### Requirement
For this listing, the lines between the one holding "energy -0.41 eV" and the one holding "yttrium scandium indium", inclusive, must be set down exactly.

### Data records

Computed values

Crystal	Space group	Case	Functional	Remark	Result	experiment
lutetium tin carbide (Lu3SnC)	Pm-3m, cubic	-	r2SCAN	-	electron-phonon mass enhancement parameter λ 0.276; electronic mean free path ℓ at 300 K 7.237 nm	-
rhombohedral KNbO3	R3m	+0.5% uniaxial strain along [1-100]	AM05	doubtful: the cells may differ in a second way, such as a distortion that only some of them made, so their differences needn't come from the stated change	E_strained − E_unstrained 0.003 meV per atom; applied uniaxial stress (σ > 0 for tension) 0.136 GPa	-
Y2ScAg	P4mm	-	PBEsol	-	atomic volume 25.3 Å3/atom	-
Sr-Ca-Pt-Ga compound SrCaPt2Ga	Imm2, orthorhombic	-1.5% biaxial strain in the (010) plane, other dimensions held	HSEsol	-	electronic DOS in a window of about ±0.2 eV centered on the Fermi energy 0.274 states/eV per atom; E_strained − E_unstrained 5.954 meV per atom; mean biaxial stress (tension positive) -2.994 GPa	-
Ta-Cu-In compound TaCu2In	Fm-3m, cubic	-	OFR2	-	formation energy 0.18 eV per atom	-
ordered InP0.5As0.25Sb0.25	P3m1, trigonal	-	r2SCAN	-	formation energy -0.30 eV per atom	-
Ca-La-Ir compound CaLaIr	I4mm, tetragonal	on the lattice of CaLaNi	r2SCAN	doubtful: two programs disagree under PBEsol	intraband plasma frequency ωp (E ∥ c) 1.679 eV; c-axis resistivity–mean free path product 69.75 10⁻¹⁶ Ω m²	-
ZrCuAl2	Cmcm	-	PET-OMat-S (machine-learned potential)	-	formation energy -0.41 eV per atom	-
Ba4Se3Te	I4/mmm	-	PET-MAD-S 1.6+D3(BJ) (machine-learned potential)	without LO-TO splitting	highest Γ-point phonon frequency 137 1/cm	-
Li2InAlSe3S	P1	-	MACE-MPA-0 (machine-learned potential)	-	K0 34 GPa	-
yttrium scandium indium nitride (YSc2InN4)	P4/mmm, tetragonal	+1% biaxial strain in the (001) plane	MACE-MPA-0 (machine-learned potential)	-	atomic volume 12.9 Å3/atom	-
ordered In0.75Ga0.25Bi	P-43m, cubic	-	r2SCAN	-	lowest zone-centre optic mode frequency (negative when imaginary) 23.37 1/cm	-
Cd2Zn4S3Te3	P3m1, trigonal	-	PBEsol	-	arithmetic mean of the Voigt and Reuss shear moduli 20.16 GPa; VRH Young's modulus 53.91 GPa; elastic stiffness coefficient c11 82.34 GPa; elastic stiffness coefficient c12 41.84 GPa; elastic stiffness coefficient c13 36.04 GPa; elastic stiffness coefficient c33 103.9 GPa	-
AuHg2GaTe4	I-42m	-	MACE-MPA-0 (machine-learned potential)	-	atomic volume 34.2 Å3/atom	-
HfSn3SSe7	P3m1, trigonal	+2.4% biaxial strain in the (0001) plane	rVV10	-	lowest zone-centre optic mode frequency (negative when imaginary) 15.04 1/cm	-
ordered HgSn0.5Ge0.5As1.5P0.5	P1, triclinic	-	HSE06	-	formation energy -0.04 eV per atom	-
La-Mg-In compound LaMg6In2	P4/mmm, tetragonal	-	PBEsol	-	density ρ 3.880 g/cm³; average nearest-neighbor distance 2.967 angstrom; lattice constant a 4.598 angstrom; cell parameter along the c axis 10.41 angstrom; mean distance between the lanthanum site and the 16 closest atoms 3.675 angstrom	-
Nb-W-Mo compound NbW2Mo	Fm-3m, cubic	-	r²SCAN-L	-	atomic volume 16.4 Å3/atom	-
W-Fe compound W3Fe	R-3m, rhombohedral	-	PET-OMat-S (machine-learned potential)	-	K0 241 GPa	-
SrMg2AsP	P3m1, trigonal	3 + 3 superlattice	PET-MAD-S 1.6 (machine-learned potential)	-	atomic volume 24.1 Å3/atom	-
ZrTa5	Cmmm	-	vdW-DF3-opt2	-	calculated band-gap energy 0.00 eV	-
Ba2Sr2P2O	I4/mmm, tetragonal	-1% biaxial strain in the (001) plane	GW (G₀W₀@r²SCAN)	-	calculated minimum direct energy gap 1.456 eV	-
HgZn8	I4/mmm	-	MACE-MPA-0 (machine-learned potential)	without LO-TO splitting	highest Γ-point phonon frequency 139 1/cm	-
Ca-Mg-Pb compound CaMgPb	Pnma, orthorhombic	-	r2SCAN	-	electronic DOS in a window of about ±0.4 eV centered on the Fermi energy 0.142 states/eV per atom; arithmetic mean of the Voigt and Reuss shear moduli 31.34 GPa; VRH Young's modulus 74.93 GPa; νH 0.196; vL (polycrystal) 3.907 km s⁻¹; polycrystalline transverse sound velocity 2.404 km s⁻¹	-
AgHg2GaSe2S2	Cm, monoclinic	-	HISS	-	atomic volume 25.4 Å3/atom	-
TaMoCN	P-3m1, trigonal	-	r2SCAN	-	room-temperature resistivity 35.9 μΩ·cm	-
Mg-Mo-Pd compound MgMoPd6	P4/mmm, tetragonal	-	SG4	-	electronic DOS in a window of about ±0.2 eV centered on the Fermi energy 0.507 states/eV per atom	-
calcium hexafluorotitanate (CaTiF6)	Fm-3m, cubic	+2% uniaxial strain along [110], other dimensions held	LDA	-	E_strained − E_unstrained 1.543 meV per atom; applied uniaxial stress (σ > 0 for tension) 2.101 GPa	-
magnesium zinc cadmium telluride (MgZnCd5Te7)	Cm, monoclinic	-	LDA	doubtful: it includes the strain energy of another functional's geometry	formation energy -0.42 eV per atom	-
BaNb2O6	C2/m	-	LDA	-	atomic volume 15.0 Å3/atom	BaNb2O6 (P21/c): volume 13.86 Å³/atom (diffraction)
lanthanum copper germanide (La2CuGe)	Fm-3m, cubic	-	AM05	-	atomic volume 24.4 Å3/atom	-
lanthanum cobalt nickel arsenide (LaCoNiAs2)	I-4m2, tetragonal	-	MACE-MPA-0 (machine-learned potential)	-	arithmetic mean of the Voigt and Reuss shear moduli 44.84 GPa; VRH Young's modulus 117.1 GPa; elastic stiffness coefficient c11 199.8 GPa; elastic stiffness coefficient c12 57.56 GPa; elastic stiffness coefficient c13 79.86 GPa; elastic stiffness coefficient c33 105.4 GPa	-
With vdW-DF2, we obtain for HfTi7Si8 (Pmmm) a mean atomic volume of 16.1 Å^3/atom. With PBE, we obtain for monoclinic W$_{2}$MoGe$_{3}$Si$_{3}$ (Cm, #8) (-1.5% [001] uniaxial strain) a DOS within ~0.2 eV of E$_{F}$ of 0.148 states/eV per atom, an energy difference ΔE with respect to the unstrained lattice of 4.193 meV per atom and a stress along the uniaxial loading direction (positive for tension) of -6.259 GPa. Calculations on rhombohedral Zr$_{2}$CN (R$\bar{3}$m, #166) with vdW-DF2 yield a mean atomic volume of 13.4 Å^3/atom. Calculations on trigonal TaSnS$_{3}$Se (P3m1, #156) with rSCAN yield a DOS within ~0.2 eV of E$_{F}$ of 0.335 states/eV per atom. Calculations on rhombohedral Ag$_{6}$GaAlF$_{12}$ (R$\bar{3}$m, #166) with PBEsol yield a calculated bandgap of 0.59 eV. Calculations on monoclinic sodium manganese(III) oxide (P2/c, #13) (ε$_{biax}$ = -0.8% in the (010) plane) with PBEsol yield a length of lattice vector a of 2.810 Å, a lattice parameter b of 6.321 Å, a lattice parameter c of 5.495 Å, a density of 4.343 g/cc, an average distance from each atom to its closest neighbor of 2.011 Å and a shortest Na nearest-neighbour distance of 2.325 Å. Experiment gives unstrained NaMnO2 (β, Pmmn) a density of 4.2 g/cm³. With PBE, we obtain for orthorhombic VRuO$_{4}$ (Cmmm, #65) (-2.4% [001] uniaxial strain) a D(E$_{F}$) of 0.562 states/eV per atom, an energy difference ΔE with respect to the unstrained lattice of 4.746 meV per atom and a stress along the uniaxial loading direction (positive for tension) of -6.599 GPa. Calculations on KBiNb2O6 (P4/mmm) (at 5 GPa) with SCAN yield a DOS within ~0.2 eV of E$_{F}$ of 0.411 states/eV per atom. Calculations on tetragonal LiAg$_{2}$MnO$_{3}$ (P4$_{2}$/mnm, #136) with PBE+U yield a mean atomic volume of 13.8 Å^3/atom. Calculations on a sheet of MgSn3O4 with PBEsol (remark: doubtful) yield an ionization energy of 5.40 eV. With HSE06@PBE, we obtain for monoclinic LaYLu$_{2}$O$_{6}$ (Pm, #6) (-2% [100] uniaxial strain) a calculated minimum direct band gap of 5.378 eV. With PBEsol, we obtain for tetragonal BaSr$_{2}$Nb$_{3}$O$_{9}$ (P4/mmm, #123) (ε$_{biax}$ = -1.5% in the (001) plane) a calculated bandgap of 0.00 eV. Calculations on ZrSiC2 (P63mc) (+3% biaxial strain in the (0001) plane) with PBE yield a calculated minimum direct band gap of 1.037 eV. Calculations on zinc-blende gallium(III) arsenide (ε$_{biax}$ = -1.5% in the (110) plane) with GFN1-xTB (tight binding) yield a lowest zone-centre optic mode frequency (negative when imaginary) of 215.6 1/cm. Calculations on orthorhombic ordered Ta$_{0.5}$Nb$_{0.5}$C (Imma, #74) with PET-MAD-S 1.6 (machine-learned potential) yield a mean atomic volume of 11.2 Å^3/atom. With LAK, we obtain for CaPbHfTiO6 (Pm) (remark: doubtful: the cells may differ in a second way, such as a distortion that only some of them made, so their differences needn't come from the stated change) a CBM effective mass of 1.34 m_0. With PBEsol, we obtain for L12 AuCu$_{3}$ (Pm$\bar{3}$m, #221) (+3% uniaxial deformation along [001], cell otherwise fixed) (remark: without LO-TO splitting) a highest Γ-point phonon frequency of 211 1/cm. Calculations on Sr2CaMoO6 (Fm-3m) (at 8 GPa) with PBEsol yield a length of lattice vector a of 8.072 Å, a density of 5.142 g/cc, an average distance from each atom to its closest neighbor of 2.106 Å, a shortest O nearest-neighbour distance of 1.886 Å, a maximum first-shell O–neighbour separation r$_{max}$ of 1.886 Å and a volumetric strain of -5.405 %. Calculations on rutile GeO2 (P42/mnm) (at 5 GPa) with PBE yield a lowest zone-centre optic mode frequency (negative when imaginary) of 142.0 1/cm, an average high-frequency dielectric constant of 4.474 and a directionally averaged long-wavelength refractive index of 2.115. When GeO2 (P42/mnm) at ambient pressure is measured, the electronic permittivity is 4.4 (along c). When GeO2 (crystalline, 6-coordinated Ge, P42/mnm) at ambient pressure is measured, the refractive index is 2.016 (at 589 nm, mean over crystal directions if anisotropic). Calculations on orthorhombic Pb$_{2}$SnS$_{2}$Se (Imm2, #44) with rSCAN (remark: doubtful: so small a gap may close between the k-points) yield a calculated bandgap of 0.06 eV. With PBE, we obtain for tetragonal RbCu$_{4}$S$_{3}$ (P4/mmm, #123) (sheared by +1.8% between the [110] and [001] axes) a DOS within ~0.2 eV of E$_{F}$ of 0.517 states/eV per atom, an energy difference ΔE with respect to the unstrained lattice of 0.314 meV per atom and a σ$_{shear}$ of 0.325 GPa. With LAK, we obtain for tetragonal BaPbHf$_{2}$O$_{6}$ (P4/mmm, #123) a mean atomic volume of 14.5 Å^3/atom. With PBEsol, we obtain for trigonal Cu$_{2}$InGaO$_{4}$ (P$\bar{3}$m1, #164) a CBM effective mass of 0.46 m_0. Calculations on monoclinic SnZnO$_{2}$ (Cm, #8) with SevenNet-0 (machine-learned potential) (remark: doubtful: it includes the strain energy of another functional's geometry) yield an E$_{form}$ of -1.23 eV/atom. With PBE, we obtain for rhombohedral ordered HgSe$_{0.4}$Te$_{0.6}$ (R3m, #160) a density of 7.436 g/cc, an average distance from each atom to its closest neighbor of 2.791 Å, a length of lattice vector a of 4.603 Å, a lattice parameter c of 56.35 Å and an avg. NN distance at the Hg site (4 neighbors) of 2.820 Å. Calculations on hexagonal ordered MoS$_{1.5}$Se$_{0.5}$ (P$\bar{6}$m2, #187) with SevenNet-0 (machine-learned potential) (remark: doubtful: it includes the strain energy of another functional's geometry) yield an E$_{form}$ of -0.84 eV/atom. Calculations on cubic Sn$_{2}$Cu (Fm$\bar{3}$m, #225) with PBEsol yield a Hill-averaged shear modulus G$_{H}$ of 12.55 GPa, a Young's modulus (Voigt–Reuss–Hill average) of 35.62 GPa, an elastic constant C$_{11}$ of 115.4 GPa, an elastic constant C$_{12}$ of 52.24 GPa, an elastic constant C$_{44}$ of 5.99 GPa and a VRH Poisson's ratio of 0.419. With PBEsol, we obtain for monoclinic YGaAlN$_{3}$ (Cm, #8) a calculated bandgap of 2.33 eV. With PET-OMat-S (machine-learned potential), we obtain for rhombohedral Al$_{7}$PAs$_{6}$ (R3m, #160) (+1.2% [0001] uniaxial strain) a mean atomic volume of 23.3 Å^3/atom. Calculations on monoclinic PbGeSi$_{4}$N$_{8}$ (Pm, #6) with PBEsol yield an avg. NN distance at the Pb site (4 neighbors) of 2.084 Å. Calculations on an ultrathin sheet of ordered W$_{0.5}$Mo$_{0.5}$Se$_{2}$ with PBE yield a hole conductivity effective mass (directional harmonic mean) of 0.540 m_0. Calculations on tetragonal Sr$_{2}$SnPbO$_{6}$ (I4/m, #87) with LDA yield a hole conductivity effective mass (directional harmonic mean) of 1.742 m_0 and a ΔE relative to Pmm2 of -92.08 meV per atom.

Computed values

ordered In<sub>0.5</sub>Ga<sub>0.5</sub>P (Cm), at a pressure of 1.5 GPa | PBE+D3 | volume per atom 23.0 Å³ per atom
barium calcium rhenium hydride (BaCaRe<sub>2</sub>H<sub>18</sub>) (P-3m1), +1.2% uniaxial deformation along [0001] | PBE | reciprocal of the direction-averaged inverse hole effective mass 0.670 mₑ | strain-induced change in total energy 0.103 meV/atom | uniaxial stress σ (positive in tension) 0.796 GPa
InGaSe2 (R3m) | PBEsol+D3 (remark: without LO-TO splitting) | highest-frequency Γ mode without LO–TO splitting 275 1/cm
HfSSe, ultrathin sheet | LAK | calculated E<sub>gap</sub> 1.53 eV
calcium titanium tin oxide (Ca<sub>2</sub>TiSnO<sub>6</sub>) (P4/mmm), at a pressure of 3 GPa | r2SCAN | volume strain ε<sub>V</sub> -1.579 %
sodium zinc oxide (NaZnO<sub>4</sub>) (P2/m), +1.5% uniaxial deformation along [010] | PBEsol | cell length a 3.933 Å | lattice parameter b 3.214 Å | c 5.110 Å | density ρ 3.919 g/cm³ | mean NN distance 1.670 Å | distance from zinc to the closest atom in its first coordination shell 2.091 Å
GaAlNP (P3m1), +2.4% uniaxial strain along [11-20] | PBEsol | lowest optical phonon frequency at Γ (imaginary shown as negative) 108.3 1/cm
Mo3Ir3Ge2Si (P-6) | PET-OMat-S (machine-learned potential) | lowest optical phonon frequency at Γ (imaginary shown as negative) 55.70 1/cm
barium cadmium fluoride (BaCdF<sub>4</sub>) (R-3m) | PBEsol | conduction-band effective mass 0.53 mₑ
TaCu intermetallic (R-3m) | LDA | electronic DOS in a window of about ±0.2 eV centered on the Fermi energy 0.765 states/eV per atom
NbWCaKO6 (F-43m, #216), pressurized to 5 GPa | r2SCAN | cell length a 7.876 Å | density ρ 6.145 g/cm³ | mean NN distance 2.119 Å | distance from tungsten to the closest atom in its first coordination shell 1.948 Å | largest W–ligand distance in the first coordination shell 1.948 Å | volume strain ε<sub>V</sub> -2.284 %
PdTeSe (P2<sub>1</sub>/c), +1.6% uniaxial deformation along [001] | PBE | cell length a 6.615 Å | lattice parameter b 6.362 Å | c 6.601 Å | density ρ 7.484 g/cm³ | mean NN distance 2.602 Å | distance from tellurium to the closest atom in its first coordination shell 2.689 Å
HfTiSi2 (P21/m) | PBEsol | distance from titanium to the closest atom in its first coordination shell 2.578 Å | largest Ti–ligand distance in the first coordination shell 2.814 Å
manganese platinum arsenide (MnPtAs) (F-43m) | PBEsol | c<sub>12</sub> 134.5 GPa | c<sub>44</sub> 27.65 GPa | maximum atom-resolved spin moment 3.734 μ_B | Poisson's ratio (Voigt–Reuss–Hill average) 0.438 | isotropic aggregate V<sub>P</sub> 3.995 km s⁻¹ | S-wave velocity of the polycrystalline material 1.331 km s⁻¹
bismuth arsenide (Bi<sub>7</sub>As<sub>3</sub>) (Cm), (010) in-plane biaxial strain of -2% | PBE | volume per atom 31.7 Å³ per atom
ordered Hg<sub>0.25</sub>Zn<sub>0.75</sub>S (P3m1), (0001) in-plane biaxial strain of +0.75% | Stillinger-Weber (force field) | strain-induced change in total energy 0.912 meV/atom | half-trace of the in-plane stress tensor (compression negative) 0.936 GPa
rubidium carbide (RbC<sub>8</sub>) (P6/mmm) | PBE+D3 | electronic DOS in a window of about ±0.2 eV centered on the Fermi energy 0.237 states/eV per atom | isotropic shear modulus μ (Hill approximation) 67.27 GPa | Hill Young's modulus E<sub>H</sub> 162.6 GPa | c<sub>11</sub> 585.8 GPa | c<sub>12</sub> 77.17 GPa | c<sub>13</sub> 13.33 GPa
BaMgC2O6 (R-3m), +2.25% biaxial strain in the (10-10) plane | PBE | lowest optical phonon frequency at Γ (imaginary shown as negative) -95.63 1/cm | average electronic part of the relative permittivity 2.743 | static refractive index n(0) averaged over directions 1.656 [experiment: unstrained BaMgC2O6 (R-3m): refractive index = 1.694 (at 589 nm, in the basal plane, 298 K, immersion)]
TiSiC2 (P3m1), +2.4% biaxial strain in the (0001) plane | RPBE | calculated E<sub>gap</sub> 1.18 eV
hafnium tantalum titanium silicide (HfTaTi<sub>6</sub>Si<sub>8</sub>) (Pmm2) | r2SCAN | density ρ 6.043 g/cm³ | mean NN distance 2.622 Å | cell length a 3.633 Å | lattice parameter b 7.610 Å | c 8.661 Å | mean bond length between the Hf site and its 12 nearest neighbours 2.825 Å
ZrSiO<sub>4</sub> (I4<sub>1</sub>/amd), -1.5% uniaxial deformation along [110] | PET-MAD-S 1.6 (machine-learned potential) | volume per atom 10.9 Å³ per atom [experiment: unstrained ZrSiO4 (I41/amd): volume = 10.94 Å³/atom (diffraction)]
ordered Ge<sub>0.3</sub>Si<sub>0.7</sub> (Imm2) | GFN1-xTB (tight binding) | conduction-band effective mass 0.32 mₑ
ordered RuGe<sub>0.75</sub>Si<sub>0.25</sub> (R3), (0001) in-plane biaxial strain of -1.5% | SCAN | calculated E<sub>gap</sub> 0.21 eV
indium gallium aluminum phosphide (In<sub>3</sub>Ga<sub>2</sub>AlP<sub>6</sub>) (P3m1), +2.4% (0001) biaxial strain, out-of-plane dimension fixed | PET-MAD-S 1.6+D3(BJ) (machine-learned potential) | strain-induced change in total energy 13.61 meV/atom | half-trace of the in-plane stress tensor (compression negative) 3.839 GPa
NbHfCN (R3m), (0001) in-plane biaxial strain of +3% | PBEsol | volume per atom 11.7 Å³ per atom
ordered Ta<sub>0.4</sub>Nb<sub>0.6</sub>N (P-6m2), (0001) in-plane biaxial strain of -0.75% | PBE (remark: doubtful) | electronic DOS in a window of about ±0.2 eV centered on the Fermi energy 0.065 states/eV per atom
Th<sub>2</sub>SbN<sub>2</sub> (I4/mmm), (001) in-plane biaxial strain of -1% | r2SCAN | calculated E<sub>gap</sub> 0.00 eV
magnesium cadmium zinc oxide (Mg<sub>2</sub>CdZnO<sub>4</sub>) (P4mm) | PBE+D2 | volume per atom 10.8 Å³ per atom
2H-Au, (11-20) in-plane biaxial strain of +1% | LDA | electronic DOS in a window of about ±0.2 eV centered on the Fermi energy 0.312 states/eV per atom
chromium bromide (CrBr<sub>3</sub>), ultrathin sheet | LDA | E<sub>vac</sub> − E<sub>VBM</sub> 6.28 eV
Mg<sub>4</sub>GeSiO<sub>8</sub> (P3m1) | SevenNet-l3i5 (machine-learned potential) (remark: without LO-TO splitting) | highest-frequency Γ mode without LO–TO splitting 911 1/cm
Ga<sub>2</sub>In<sub>5</sub>SbAs<sub>6</sub> (R3m) | GFN1-xTB (tight binding) | volume per atom 27.3 Å³ per atom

### Answer space
ZrCuAl2	Cmcm	-	PET-OMat-S (machine-learned potential)	-	formation energy -0.41 eV per atom	-
Ba4Se3Te	I4/mmm	-	PET-MAD-S 1.6+D3(BJ) (machine-learned potential)	without LO-TO splitting	highest Γ-point phonon frequency 137 1/cm	-
Li2InAlSe3S	P1	-	MACE-MPA-0 (machine-learned potential)	-	K0 34 GPa	-
yttrium scandium indium nitride (YSc2InN4)	P4/mmm, tetragonal	+1% biaxial strain in the (001) plane	MACE-MPA-0 (machine-learned potential)	-	atomic volume 12.9 Å3/atom	-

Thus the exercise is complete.